DCL Rate Adjustments
The City currently has a City-wide DCL District (which accounts for the majority of land area and development in the City). The proposed 4.6% annual inflationary rate adjustment would result in the following rate changes:
- $0.60 per SF increase for higher density residential (>1.2 FSR) and commercial developments;
- $0.20 per SF increase for industrial development; and,
- $0.14 per SF increase for lower density residential (≤1.2 FSR) development.

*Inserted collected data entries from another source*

O 6.766 3.455 22.156
Si 6.739 8.027 22.375
O 5.264 8.679 22.618
O 9.457 1.14 22.813
Si 0.438 6.642 22.751
O 6.862 6.531 22.949
O 4.049 5.85 23.019
O 10.932 5.147 23.133
O 10.117 7.489 23.124
O 7.834 8.918 23.144
Si 9.443 8.93 23.152
O 2.994 0.596 23.584
O 1.753 6.988 23.638
Si 6.354 3.093 23.67
O 4.999 2.235 23.752
Si 9.07 1.835 24.219
Si 3.105 6.326 24.248
O 7.503 2.157 24.279
O 9.922 3.176 24.378
Si 10.046 4.765 24.441
Si 7.048 5.87 24.415
O 6.209 4.485 24.494
O 9.918 9.572 24.521
Si 3.939 1.391 24.631
O 8.605 5.49 24.556
O 2.787 5.032 25.145
O 3.898 7.404 25.154
O 3.019 2.442 25.435
O 9.374 0.911 25.5
O 6.498 6.943 25.509
O 4.663 11.427 25.735
O 10.843 5.176 25.78
Si 10.077 10.493 25.798
O 0.677 10.675 26.019
Si 3.157 3.861 26.178
Si 5.131 7.518 26.206
O 5.231 9.058 26.697
O 4.609 4.048 26.862
Si 4.5 10.467 27.046
O 9.416 9.801 27.106
H 7.291 1.914 27.304
O 2.917 10.254 27.303
O 2.161 3.89 27.424
Si 10.579 5.126 27.365
Si 1.441 10.859 27.43
O 4.862 6.593 27.507
O 9.084 5.653 27.711
O 1.372 1.424 27.805
O 10.716 3.606 27.959
Si 5.141 5.069 27.995
O 0.672 6.144 28.034
O 6.712 4.713 28.12
Si 1.183 2.946 28.267
O 5.072 11.094 28.446
O 0.626 10.004 28.537
Si 10.058 9.522 28.562
Si 7.954 5.437 28.842
O 10.089 7.977 28.986
O 4.439 4.908 29.447
Si 0.318 6.969 29.388
O 7.382 6.818 29.515
H 7.41 2.39 29.619
O 9.24 10.329 29.695
O 1.554 3.03 29.83
O 8.567 4.485 30.02
Si 5.072 11.228 30.086

A reaction's end (Ge24H5O72Si112, net moment 1 μB), relaxed in r2SCAN:
213
Lattice="10.9898 0 0 0 10.9898 0 0.0872 0.6446 30.3031" pbc="T T T"
H 2.71 8.33 0.025
O 10.583 5.245 0.131
O 10.924 0.374 0.303
O 5.323 9.144 0.414
O 3.523 10.964 0.383
Ge 1.703 7.311 0.546
Ge 6.6 1.256 0.596
Si 4.673 4.717 0.716
Si 6.563 6.261 0.728
Si 0.962 1.538 0.837
Si 9.865 10.203 0.78
Si 9.48 4.34 0.907
Si 5.78 8.245 1.716
Si 2.745 0.405 1.801
Si 2.864 5.71 1.899
Si 0.101 8.504 1.928
Si 8.212 0.233 2.05
Si 5.576 2.934 1.973
Si 10.829 2.968 2.2
Si 8.195 5.657 2.271
Si 4.211 7.117 3.233
Si 1.538 9.83 3.237
Si 4.141 1.61 3.281
Si 1.443 4.342 3.279
Si 9.681 7.15 3.324
Si 6.942 9.683 3.269
Si 9.531 1.557 3.497
Si 6.918 4.169 3.496
Ge 5.506 0.122 4.61
Si 2.859 8.465 4.645
Ge 0.069 0.142 4.676
Si 2.792 2.972 4.673
Ge 0.048 5.704 4.678
Ge 5.494 5.665 4.697
Si 8.333 8.459 4.724
Si 8.273 2.912 4.897
Ge 6.868 1.492 6.146
Ge 1.433 1.586 6.084
Si 4.124 4.303 6.109
Si 9.68 4.325 6.134
Ge 1.46 7.103 6.069
Ge 6.942 7.056 6.088
Si 4.16 9.794 6.083
Si 9.679 9.79 6.119
Si 5.536 8.447 7.45
Si 2.812 0.177 7.458
Si 5.497 2.931 7.477
Si 0.048 2.951 7.479
Si 2.789 5.683 7.47
Si 8.307 5.675 7.489
Si 0.052 8.438 7.483
Si 8.313 11.143 7.492
Si 4.141 1.569 8.835
Si 9.662 1.571 8.822
Si 1.432 4.299 8.823
Si 6.929 4.276 8.814
Si 4.16 7.074 8.802
Si 9.652 7.07 8.832
Si 1.448 9.794 8.827
Si 6.927 9.781 8.819
Si 8.315 2.936 10.188
Si 2.806 2.955 10.19
Ge 11.008 5.646 10.197
Ge 5.52 5.664 10.174
Si 2.82 8.433 10.195
Si 8.283 8.441 10.184
Ge 0.051 11.17 10.208
Ge 5.543 11.17 10.2
Ge 1.456 1.605 11.624
Ge 6.953 1.591 11.622
Si 4.15 4.297 11.585
Si 9.643 4.27 11.609
Ge 1.439 7.031 11.59
Ge 6.914 7.067 11.591
Si 4.174 9.785 11.588
Si 9.631 9.783 11.563
Si 8.281 5.654 12.944
Si 10.974 8.397 12.897
Si 0.046 2.969 13.016
Si 5.552 3.01 12.966
Si 2.788 5.611 12.991
Si 5.506 8.422 12.984
Si 2.861 11.179 12.955
Si 8.333 11.156 12.977
Si 1.381 9.783 14.145
Si 4.256 1.598 14.303
Si 9.661 1.594 14.339
Si 4.086 7.046 14.318
Si 9.657 6.982 14.289
Si 6.971 9.742 14.294
Si 1.444 4.272 14.438
Si 6.879 4.408 14.366
Si 8.289 3.021 15.636
Si 2.648 8.42 15.569
Ge 0.081 11.14 15.641
Si 8.34 8.374 15.652
Ge 5.679 11.173 15.664
Si 2.829 2.827 15.754
Ge 0.065 5.725 15.817
Ge 5.471 5.813 15.801
Ge 3.752 10.145 16.713
Si 2.013 0.821 16.851
Si 10.121 9.337 16.85
Si 7.113 1.58 17.009
Si 0.883 7.7 16.973
Si 4.205 4.235 17.087
Ge 9.749 4.139 17.186
Si 6.894 7.252 17.152
H 10.756 3.075 17.638
O 8.36 0.959 17.91
O 7.532 6.123 18.13
O 3.277 5.071 18.202
O 6.32 8.398 18.196
H 3.942 9.742 18.164
Si 5.471 2.623 18.279
O 9.726 9.755 18.404
O 1.843 0.676 18.516
O 1.113 7.597 18.624
O 4.344 1.498 18.695
Si 8.735 5.417 18.942
Si 8.839 10.933 19.07
O 0.867 5.11 19.323
Si 2.901 1.506 19.425
O 2.237 2.959 19.399
Si 2.361 4.534 19.428
O 9.757 6.583 19.454

Relaxed surfaces of KLiO (Cmce)

Miller indices refer to the conventional cell with roughly a = 8.7 Å, b = 6.4 Å, c = 6.4 Å. A slab's termination, or an adsorbate's site, needn't be the most stable one. Unless it was free, the lattice is the bulk crystal's, which may come from another functional.

A (100) slab (12 K, 12 Li and 12 O atoms), relaxed in r2SCAN:
36
Lattice="6.3585 0 0 0 6.3899 0 0 0 27.3113" pbc="T T F"
K 0 0 7.963
K 3.179 3.195 7.963
Li 2.406 0.783 9.308
Li 5.585 2.412 9.308
Li 0.773 3.978 9.308
Li 3.953 5.607 9.308
O 4.277 1.088 9.386
O 1.097 2.107 9.386
O 5.261 4.283 9.386
O 2.082 5.302 9.386
K 0 0 10.941
K 3.179 3.195 10.941
K 3.179 0 12.119
K 0 3.195 12.119
Li 5.559 0.81 13.656
O 1.078 1.064 13.656
O 4.257 2.131 13.656
Li 2.38 2.385 13.656
Li 3.979 4.005 13.656
O 2.102 4.258 13.656
O 5.281 5.326 13.656
Li 0.799 5.579 13.656
K 3.179 0 15.192
K 0 3.195 15.192
K 0 0 16.37
K 3.179 3.195 16.37
O 4.277 1.088 17.926
O 1.097 2.107 17.926
O 5.261 4.283 17.926
O 2.082 5.302 17.926
Li 2.406 0.783 18.003
Li 5.585 2.412 18.003
Li 0.773 3.978 18.003
Li 3.953 5.607 18.003
K 0 0 19.348
K 3.179 3.195 19.348

A (001) slab (8 K, 8 Li and 8 O atoms), relaxed in r2SCAN:
24
Lattice="5.3925 0 0 -1.6437 5.1359 0 0 0 28.3398" pbc="T T F"
K 4.387 1.292 7.974
Li 1.999 3.441 8.869
O 1.236 1.88 8.965
O 2.828 4.599 9.922
Li 0.551 0.62 10.146
K 3.083 1.654 10.923
K 0.567 3.483 11.165
Li 3.265 4.524 11.773
O 0.826 0.714 12.069
O 2.61 3.369 13.095
Li 1.481 1.865 13.379
K 4.186 0.922 14.095
K -0.437 4.214 14.245
Li 2.268 3.271 14.96
O 1.138 1.767 15.245
O 2.923 4.422 16.27
Li 0.483 0.612 16.566
K 3.182 1.653 17.175
K 0.666 3.482 17.417
Li 3.198 4.516 18.194
O 0.921 0.537 18.418
O 2.513 3.256 19.375
Li 1.749 1.695 19.471
K -0.638 3.844 20.366

A (100) slab (20 K, 20 Li and 20 O atoms), relaxed in r2SCAN with the first 16 atoms held:
60
Lattice="6.3585 0 0 0 6.3899 0 0 0 36.0224" pbc="T T F"
K 3.179 0 15.176
K 0 3.195 15.176
K 0 0 16.491
K 3.179 3.195 16.491
Li 2.389 0.802 18.011
O 4.261 1.068 18.011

- For residential and commercial development over 1.20 FSR, the DCL rate equates to $13.91 per SF
DCL Target Rate Adjustments
For CAC Targets, the proposed inflationary increase includes a one-time catch-up for inflation not captured since target rates were first established. In the case of Southeast False Creek, the adjustment extends back to 2007 while in Little Mountain Adjacent, Norquay and Cambie the adjustment extends back to 2013, and in Marpole the adjustment dates back to 2014. The magnitude of the rate increase which includes the one-time rate catch-up ranges from 8% in Marpole, 11% in Cambie Corridor, Norquay and Little Mountain Adjacent, and 25% in Southeast False Creek ( as previously noted, the % increase is much higher in areas where the catch-up period is longer).